**Your objective**
Reprint the full listing exactly.

[[ Provided material, beginning ]]

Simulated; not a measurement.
{"formula": "BaAg2As2", "space_group": "I4/mmm", "property": "plasma frequency and Fermi velocity", "method": {"name": "r²SCAN", "program": "The DFT code and BoltzTraP2 26.3.1", "known_error": "In our tests on 28 metals, its plasma frequencies missed the measured ones by 13% in the median and were mostly too high, most of all in the magnets Fe and FeSn, at 1.7 and 2.6 times the measured."}, "notes": ["BoltzTraP2 interpolated the bands from 399 irreducible k-points. The sums over the Fermi surface are at 300 K, without spin–orbit coupling. The plasma frequency is Drude's, unscreened. All electrons are taken to have one mean free path λ, which isn't calculated. Correlations that make electrons heavier are left out."], "structure": {"cell": {"a": 4.573, "c": 11.256}, "sites": [["Ba", "2a", 0, 0, 0], ["Ag", "4d", 0, 0.5, 0.25], ["As", "4e", 0, 0, 0.3844]], "relaxed_in": "r²SCAN", "starting_structure": "a measured one from the Crystallography Open Database"}, "values": {"plasma_frequency_eV": 2.5, "rms_fermi_velocity_1e5_m_per_s": 4.25, "resistivity_times_mean_free_path_1e-16_ohm_m2": 38.1, "lowest_plasma_frequency_eV": 2.3, "highest_plasma_frequency_eV": 2.84, "resistivity_times_mean_free_path_along_best_axis_1e-16_ohm_m2": 26.3, "resistivity_times_mean_free_path_along_worst_axis_1e-16_ohm_m2": 49.2}, "ground_state": {"method": "r²SCAN", "program": "dft", "energy_above_hull_meV_per_atom": 17, "magnetic_order": "none"}, "notes_on_the_results": {"notes": ["The plasma frequency is 2.30 eV in the ab plane and 2.84 along c, with a root mean square of 2.50.", "The resistivity times λ is 49.2 × 10⁻¹⁶ Ω m² in the ab plane and 26.3 along c, with a harmonic mean of 38.1."]}, "run_times": {"this_property": ["r²SCAN single point with band energies, 4 runs (5 atoms, 400 k-points): from 8 s (bands at 66 k-points) to 16 s (bands at 320 k-points) on 4 vCPUs (AMD EPYC), summing to 46 s.", "r²SCAN single point with band energies (5 atoms, 400 k-points, bands at 399 k-points): 6 s on 16 vCPUs (AMD EPYC).", "BoltzTraP2, band interpolation and Boltzmann transport, 3 runs (5 atoms, 4 bands): from 4 s (399 irreducible k-points) to 6 s (66 irreducible k-points) on 4 vCPUs (AMD EPYC), summing to 15 s.", "Together these used 5.7 vCPU-minutes."]}}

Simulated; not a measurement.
{"formula": "ScZr2Zn", "space_group": "Cm", "property": "orbital make-up of the electronic states", "method": {"name": "r²SCAN, with Löwdin's projections of the states", "program": "our DFT code", "known_error": "In our tests on 61 crystals, our DFT code and VASP agreed within 0.05 eV on a centre and 1 point on a share nine times in ten, but another choice of orbitals often changes a share by 10 to 60% of itself, and typically moves a centre by 0.1 eV, or by 0.3 for an early metal's d and 0.7 for a metal's p."}, "notes": ["Our DFT code projects the states on free atoms' orbitals, made orthogonal by Löwdin's method, and our own script averages over energy, so counts and shares are approximate.", "A shell's centre is the mean energy of the middle 80% of its filled states, over all its element's atoms, and its marks are the means around their 10% and 90% points. Its count includes its share of the bonds, so a formally empty shell has one too.", "In our tests against measurement (in arXiv:1505.05245 and arXiv:2007.11150), r²SCAN put the d states of Zn and Cd 1.6 to 3.2 eV too high.", "Energies are from the Fermi level, and states are counted down to −17 eV. A shell may have gaps between its marks, so its centre is a mean and needn't be a level. Weight in a distant band can pull a mark far out, and the centre too.", "Densities of states are of both spins, and are converged to about 5%, except beside narrow peaks and in dips. Those at the Fermi level are averaged over about 0.1 eV, so beside a steep edge they take in its tail.", "The rest of the states lies in shells that aren't named, such as most elements' outer s, or in no orbital, as between the atoms. Most metals' empty p shells aren't projected on, so their neighbours' counts and shares take in part of that weight.", "The d shell of Sc is wide enough to take in part of the neighbours' states, so its weight in the filled states and at the Fermi level can be too high."], "values": {"filled_shells": {"Sc 3d": {"electrons_per_atom": 1.9, "centre_eV": -1.25, "lower_mark_eV": -3.1, "upper_mark_eV": -0.3}, "Zr 4d": {"electrons_per_atom": 3.3, "centre_eV": -1.33, "lower_mark_eV": -3.2, "upper_mark_eV": -0.3}, "Zn 3d": {"electrons_per_atom": 9.9, "centre_eV": -7.22, "lower_mark_eV": -7.3, "upper_mark_eV": -7.1}}, "states_at_the_fermi_level_per_eV_per_atom": 0.79, "mean_states_per_eV_per_atom_in_ranges_from_the_fermi_level": {"−1.5 to 0 eV": 1.06, "−0.3 to 0 eV": 0.8, "0 to 0.3 eV": 0.89, "0 to 1.5 eV": 1.05}, "shares_at_the_fermi_level_percent": {"Zr 4d": 59, "Sc 3d": 22, "the rest": 19}, "states_at_the_fermi_level_per_eV_per_atom_of_its_element": {"Sc 3d": 0.69, "Zr 4d": 0.94, "Zn 3d": 0.012}}, "structure": {"cell": {"a": 10.983, "b": 3.243, "c": 5.21, "beta": 115.16}, "sites": [["Sc", "2a", 0, 0, 0], ["Zr", "2a", 0.2186, 0, 0.632], ["Zr", "2a", 0.4451, 0, 0.4496], ["Zn", "2a", 0.7257, 0, 0.0986]], "relaxed_in": "r²SCAN", "starting_structure": "a calculated one from the Alexandria database"}, "ground_state": {"method": "r²SCAN", "program": "our DFT code", "energy_above_hull_meV_per_atom": 88, "magnetic_order": "none"}, "notes_on_the_results": {"notes": ["Within 1.5 eV of the Fermi level the density of states, per eV and atom and averaged over about 0.1 eV, is highest (1.49) at +1.30 eV. Within 1.5 eV of the Fermi level it is lowest (0.77) at −0.15 eV."]}, "run_times": {"this_property": ["Our DFT code, r²SCAN single point with density of states (4 atoms, 1,152 k-points, 6,174-point k-mesh for the density of states): 23 s on 16 vCPUs (AMD EPYC)."]}}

[[ Provided material, end ]]

**Worked solution**
Simulated; not a measurement.
{"formula": "BaAg2As2", "space_group": "I4/mmm", "property": "plasma frequency and Fermi velocity", "method": {"name": "r²SCAN", "program": "The DFT code and BoltzTraP2 26.3.1", "known_error": "In our tests on 28 metals, its plasma frequencies missed the measured ones by 13% in the median and were mostly too high, most of all in the magnets Fe and FeSn, at 1.7 and 2.6 times the measured."}, "notes": ["BoltzTraP2 interpolated the bands from 399 irreducible k-points. The sums over the Fermi surface are at 300 K, without spin–orbit coupling. The plasma frequency is Drude's, unscreened. All electrons are taken to have one mean free path λ, which isn't calculated. Correlations that make electrons heavier are left out."], "structure": {"cell": {"a": 4.573, "c": 11.256}, "sites": [["Ba", "2a", 0, 0, 0], ["Ag", "4d", 0, 0.5, 0.25], ["As", "4e", 0, 0, 0.3844]], "relaxed_in": "r²SCAN", "starting_structure": "a measured one from the Crystallography Open Database"}, "values": {"plasma_frequency_eV": 2.5, "rms_fermi_velocity_1e5_m_per_s": 4.25, "resistivity_times_mean_free_path_1e-16_ohm_m2": 38.1, "lowest_plasma_frequency_eV": 2.3, "highest_plasma_frequency_eV": 2.84, "resistivity_times_mean_free_path_along_best_axis_1e-16_ohm_m2": 26.3, "resistivity_times_mean_free_path_along_worst_axis_1e-16_ohm_m2": 49.2}, "ground_state": {"method": "r²SCAN", "program": "dft", "energy_above_hull_meV_per_atom": 17, "magnetic_order": "none"}, "notes_on_the_results": {"notes": ["The plasma frequency is 2.30 eV in the ab plane and 2.84 along c, with a root mean square of 2.50.", "The resistivity times λ is 49.2 × 10⁻¹⁶ Ω m² in the ab plane and 26.3 along c, with a harmonic mean of 38.1."]}, "run_times": {"this_property": ["r²SCAN single point with band energies, 4 runs (5 atoms, 400 k-points): from 8 s (bands at 66 k-points) to 16 s (bands at 320 k-points) on 4 vCPUs (AMD EPYC), summing to 46 s.", "r²SCAN single point with band energies (5 atoms, 400 k-points, bands at 399 k-points): 6 s on 16 vCPUs (AMD EPYC).", "BoltzTraP2, band interpolation and Boltzmann transport, 3 runs (5 atoms, 4 bands): from 4 s (399 irreducible k-points) to 6 s (66 irreducible k-points) on 4 vCPUs (AMD EPYC), summing to 15 s.", "Together these used 5.7 vCPU-minutes."]}}

Simulated; not a measurement.
{"formula": "ScZr2Zn", "space_group": "Cm", "property": "orbital make-up of the electronic states", "method": {"name": "r²SCAN, with Löwdin's projections of the states", "program": "our DFT code", "known_error": "In our tests on 61 crystals, our DFT code and VASP agreed within 0.05 eV on a centre and 1 point on a share nine times in ten, but another choice of orbitals often changes a share by 10 to 60% of itself, and typically moves a centre by 0.1 eV, or by 0.3 for an early metal's d and 0.7 for a metal's p."}, "notes": ["Our DFT code projects the states on free atoms' orbitals, made orthogonal by Löwdin's method, and our own script averages over energy, so counts and shares are approximate.", "A shell's centre is the mean energy of the middle 80% of its filled states, over all its element's atoms, and its marks are the means around their 10% and 90% points. Its count includes its share of the bonds, so a formally empty shell has one too.", "In our tests against measurement (in arXiv:1505.05245 and arXiv:2007.11150), r²SCAN put the d states of Zn and Cd 1.6 to 3.2 eV too high.", "Energies are from the Fermi level, and states are counted down to −17 eV. A shell may have gaps between its marks, so its centre is a mean and needn't be a level. Weight in a distant band can pull a mark far out, and the centre too.", "Densities of states are of both spins, and are converged to about 5%, except beside narrow peaks and in dips. Those at the Fermi level are averaged over about 0.1 eV, so beside a steep edge they take in its tail.", "The rest of the states lies in shells that aren't named, such as most elements' outer s, or in no orbital, as between the atoms. Most metals' empty p shells aren't projected on, so their neighbours' counts and shares take in part of that weight.", "The d shell of Sc is wide enough to take in part of the neighbours' states, so its weight in the filled states and at the Fermi level can be too high."], "values": {"filled_shells": {"Sc 3d": {"electrons_per_atom": 1.9, "centre_eV": -1.25, "lower_mark_eV": -3.1, "upper_mark_eV": -0.3}, "Zr 4d": {"electrons_per_atom": 3.3, "centre_eV": -1.33, "lower_mark_eV": -3.2, "upper_mark_eV": -0.3}, "Zn 3d": {"electrons_per_atom": 9.9, "centre_eV": -7.22, "lower_mark_eV": -7.3, "upper_mark_eV": -7.1}}, "states_at_the_fermi_level_per_eV_per_atom": 0.79, "mean_states_per_eV_per_atom_in_ranges_from_the_fermi_level": {"−1.5 to 0 eV": 1.06, "−0.3 to 0 eV": 0.8, "0 to 0.3 eV": 0.89, "0 to 1.5 eV": 1.05}, "shares_at_the_fermi_level_percent": {"Zr 4d": 59, "Sc 3d": 22, "the rest": 19}, "states_at_the_fermi_level_per_eV_per_atom_of_its_element": {"Sc 3d": 0.69, "Zr 4d": 0.94, "Zn 3d": 0.012}}, "structure": {"cell": {"a": 10.983, "b": 3.243, "c": 5.21, "beta": 115.16}, "sites": [["Sc", "2a", 0, 0, 0], ["Zr", "2a", 0.2186, 0, 0.632], ["Zr", "2a", 0.4451, 0, 0.4496], ["Zn", "2a", 0.7257, 0, 0.0986]], "relaxed_in": "r²SCAN", "starting_structure": "a calculated one from the Alexandria database"}, "ground_state": {"method": "r²SCAN", "program": "our DFT code", "energy_above_hull_meV_per_atom": 88, "magnetic_order": "none"}, "notes_on_the_results": {"notes": ["Within 1.5 eV of the Fermi level the density of states, per eV and atom and averaged over about 0.1 eV, is highest (1.49) at +1.30 eV. Within 1.5 eV of the Fermi level it is lowest (0.77) at −0.15 eV."]}, "run_times": {"this_property": ["Our DFT code, r²SCAN single point with density of states (4 atoms, 1,152 k-points, 6,174-point k-mesh for the density of states): 23 s on 16 vCPUs (AMD EPYC)."]}}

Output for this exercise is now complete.